|Rainspirit (rainspirit) wrote in scans_daily,|
@ 2010-12-10 02:46 pm UTC
|Entry tags:||char: sherlock holmes, creator: alan moore, title: league of extraordinary gentlemen|
Seeing as this is a community heavily invested in the trials and tribulations of heroes and their nemeses, there will surely be no small representation in today's category. But on meditating on the subject further (and retreading Alan Moore's fantastic, overstuffed graphic novel, The League of Extraordinary Gentlemen), I was reminded of an even older rivalry predating superhero comics: That of Sherlock Holmes, great detective, versus James Moriarty, the Napoleon of Crime.
So then!
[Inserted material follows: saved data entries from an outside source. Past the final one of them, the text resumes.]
| Crystal | Symmetry | Case | Functional | Remark | Result |
|---|---|---|---|---|---|
| Pd4Au3Sn2 | C2/m | (010) surface, 4.1 Å film | PBEsol | doubtful | electronic density of states near the Fermi level (within about 0.2 eV) 0.455 states/eV per atom |
| CaHfNi2 | P4/mmm | (110) surface, 6.8 Å film | r²SCAN | - | electronic density of states near the Fermi level (within about 0.2 eV) 0.637 states/eV per atom |
| Sr3CaZn2 | P4/mmm | - | HSE12s | - | electronic density of states near the Fermi level (within about 0.2 eV) 0.753 states/eV per atom |
| SnPd2Ti | - | film, in (110) orientation,, about 9 Å thick, with Pt for the outermost Pd | r²SCAN | - | electronic density of states near the Fermi level (within about 0.2 eV) 0.680 states/eV per atom |
| PdMoTiHf(110) slab | P4mm, #99 | 4.6 Å film | mBEEF | - | electronic density of states near the Fermi level (within about 0.2 eV) 1.016 states/eV per atom |
| Ag7Au3(100) slab | C2/m, #12 | 7.9 Å film | HSE06 | - | electronic density of states near the Fermi level (within about 0.2 eV) 0.256 states/eV per atom |
| Cu2AgPt(110) slab | P4/mmm, #123 | 7.9 Å film | r2SCAN+SOC | doubtful | electronic density of states near the Fermi level (within about 0.2 eV) 0.485 states/eV per atom |
| Ni8Ti | I4/mmm, #139 | - | PBEsol | - | electronic density of states near the Fermi level (within about 0.2 eV) 1.204 states/eV per atom; spin polarisation near the Fermi level -45.06 %; Hill-averaged shear modulus GH 98.46 GPa; Young's modulus (Voigt–Reuss–Hill average) 257.5 GPa; elastic stiffness coefficient c11 382.4 GPa; elastic stiffness coefficient c12 101.2 GPa |
| Ni2PdPt | - | film, in (11-20) orientation,, about 8 Å thick, with Co for the outermost Pd | r²SCAN | - | electronic density of states near the Fermi level (within about 0.2 eV) 0.858 states/eV per atom; spin polarisation near the Fermi level -67.47 %; maximum spin magnetic moment on a single atom 2.243 Bohr magnetons |
| Ir2HfSc(110) slab | P4/mmm, #123 | 8.8 Å film | TM | doubtful | electronic density of states near the Fermi level (within about 0.2 eV) 0.629 states/eV per atom |
| Cu2YSi2(100) slab | I4/mmm, #139 | 3.9 Å film | LDA | - | electronic density of states near the Fermi level (within about 0.2 eV) 0.382 states/eV per atom |
| Ga2Ni2Ba(100) slab | I4/mmm, #139 | 4.2 Å film | r2SCAN+rVV10 | doubtful | electronic density of states near the Fermi level (within about 0.2 eV) 0.701 states/eV per atom |
| YTe2(100) slab | P4/nmm, #129 | 15.3 Å film | r²SCAN | doubtful | electronic density of states near the Fermi level (within about 0.2 eV) 0.278 states/eV per atom |
| CrHf2N3 | Immm, #71 | - | N12 | - | electronic density of states near the Fermi level (within about 0.2 eV) 0.349 states/eV per atom; spin polarisation near the Fermi level -27.47 %; maximum spin magnetic moment on a single atom 2.164 Bohr magnetons |
| MoWNbTa(110) slab | P4mm, #99 | 4.5 Å film | r²SCAN | - | electronic density of states near the Fermi level (within about 0.2 eV) 1.326 states/eV per atom |
| Ti2NbRu3 | - | (110) film, about 9 Å thick ({110} on the underlying cubic axes), with Al for the outermost Ru | r²SCAN | - | electronic density of states near the Fermi level (within about 0.2 eV) 0.523 states/eV per atom |
| TiIrZn2 | F-43m | (110) surface, 12.9 Å film | optPBE-vdW | doubtful: the cells may differ in a second way, such as a distortion that only some of them made, so their differences needn't come from the stated change | electronic density of states near the Fermi level (within about 0.2 eV) 0.674 states/eV per atom |
| WTi3(001) slab | Cmcm, #63 | 8.8 Å film | WC | - | electronic density of states near the Fermi level (within about 0.2 eV) 1.390 states/eV per atom |
| AuCu2Zn | I4/mmm | - | r2SCAN-L | - | electronic density of states near the Fermi level (within about 0.2 eV) 0.282 states/eV per atom; average Fermi velocity 11.79 10⁵ m/s |
| Pd2Ni2Zn3 | R-3m | (10-11) surface, 7.0 Å film | r²SCAN | - | electronic density of states near the Fermi level (within about 0.2 eV) 0.497 states/eV per atom |
| Ti2CaN3(100) slab | Immm, #71 | 9.9 Å film | PBEsol | - | electronic density of states near the Fermi level (within about 0.2 eV) 0.424 states/eV per atom |
| Cu2Au3(001) slab | C2/m, #12 | 8.9 Å film | optB88-vdW | doubtful: the k-mesh, or the interpolation on it, may be too coarse | electronic density of states near the Fermi level (within about 0.2 eV) 0.271 states/eV per atom |
| GaAu | - | film, in (10-10) orientation,, about 10 Å thick | vdW-DF-cx | - | electronic density of states near the Fermi level (within about 0.2 eV) 0.423 states/eV per atom |
| ZrAuCu | I4mm | (100) surface, 3.4 Å film | r2SCAN+SOC | doubtful | electronic density of states near the Fermi level (within about 0.2 eV) 0.436 states/eV per atom |
| MgPt2Zn2Ga2 | R-3m | (11-20) surface, 4.3 Å film | BEEF-vdW | - | electronic density of states near the Fermi level (within about 0.2 eV) 0.484 states/eV per atom |
| Mg4ZnGa | - | (110) film, about 12 Å thick, with Si for the outermost Ga | r²SCAN | doubtful | electronic density of states near the Fermi level (within about 0.2 eV) 0.311 states/eV per atom |
| Nb3MoCN2 | Immm | (010) surface, 10.9 Å film | PBEsol | - | electronic density of states near the Fermi level (within about 0.2 eV) 0.454 states/eV per atom |
| Ti3Sn | Cmcm | (010) surface, 15.6 Å film | rev-vdW-DF2 | - | electronic density of states near the Fermi level (within about 0.2 eV) 1.223 states/eV per atom |
| CuIr | P4/nmm, #129 | - | r²SCAN | - | electronic density of states near the Fermi level (within about 0.2 eV) 0.642 states/eV per atom; average Fermi velocity 3.671 10⁵ m/s |
| CuNiCoTi | - | film, in (110) orientation,, about 8 Å thick, with Mo for the outermost Cu | HSE06 | - | electronic density of states near the Fermi level (within about 0.2 eV) 0.557 states/eV per atom |
| Al2Zn4Sc3(010) slab | C2/m, #12 | 8.6 Å film | BEEF-vdW | - | electronic density of states near the Fermi level (within about 0.2 eV) 0.939 states/eV per atom |
| FeScSi | I4/mmm, #139 | - | HISS | - | electronic density of states near the Fermi level (within about 0.2 eV) 0.162 states/eV per atom |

Here are seven pages from The League of Extraordinary Gentlemen, Volume 1, Issue 5.
For those who like context, this is Alan Moore's rendition of the final scene of Arthur Conan Doyle's Sherlock Holmes short story, The Final Problem. (Also another note that most of my knowledge of the literary references of the series is supplemented by This website, just in case any of you with a copy of The League and feel like tracking down all those weird little details.)
This page and the preceding one are what makes them worthy of this post. Two intelligent men of highly polar moral views, almost amiable in their dialogue as each makes their characters clear: Moriarty is animated and sinister beneath his joviality, Holmes calm and composed as he writes his (presumably) last, fateful letter to Watson, who was led away by the ruse described in panel 2.
(According to the aforementioned annotations website, Sherlock uses baritsu in this scene, a Japanese form of wrestling.)
From Arthur Conan Doyle's next Holmes story, The Adventure of the Empty House: "I am not a fanciful person, but I give you my word that I seemed to hear Moriarty's voice screaming at me out of the abyss."
This scene, done in flashback, then reverts back to the "present day" of the story, in which Moriarty and Bond are speaking in length on their plans while thinking back on the "fateful day" in Switzerland - all while the Invisible Man listens, unheard. It's a great set-up for a bad guy - Moriarty is shown as brilliant, more than a little demented, and worse than that, actually a figure in the workings of the British government. And it is the one scene where Sherlock Holmes is shown, though he is referenced a few times later on in the lore of the LoeG.
I'd like to take a moment to thank the mod team for coming up with these daily themes - it's great inspiration for first time posters!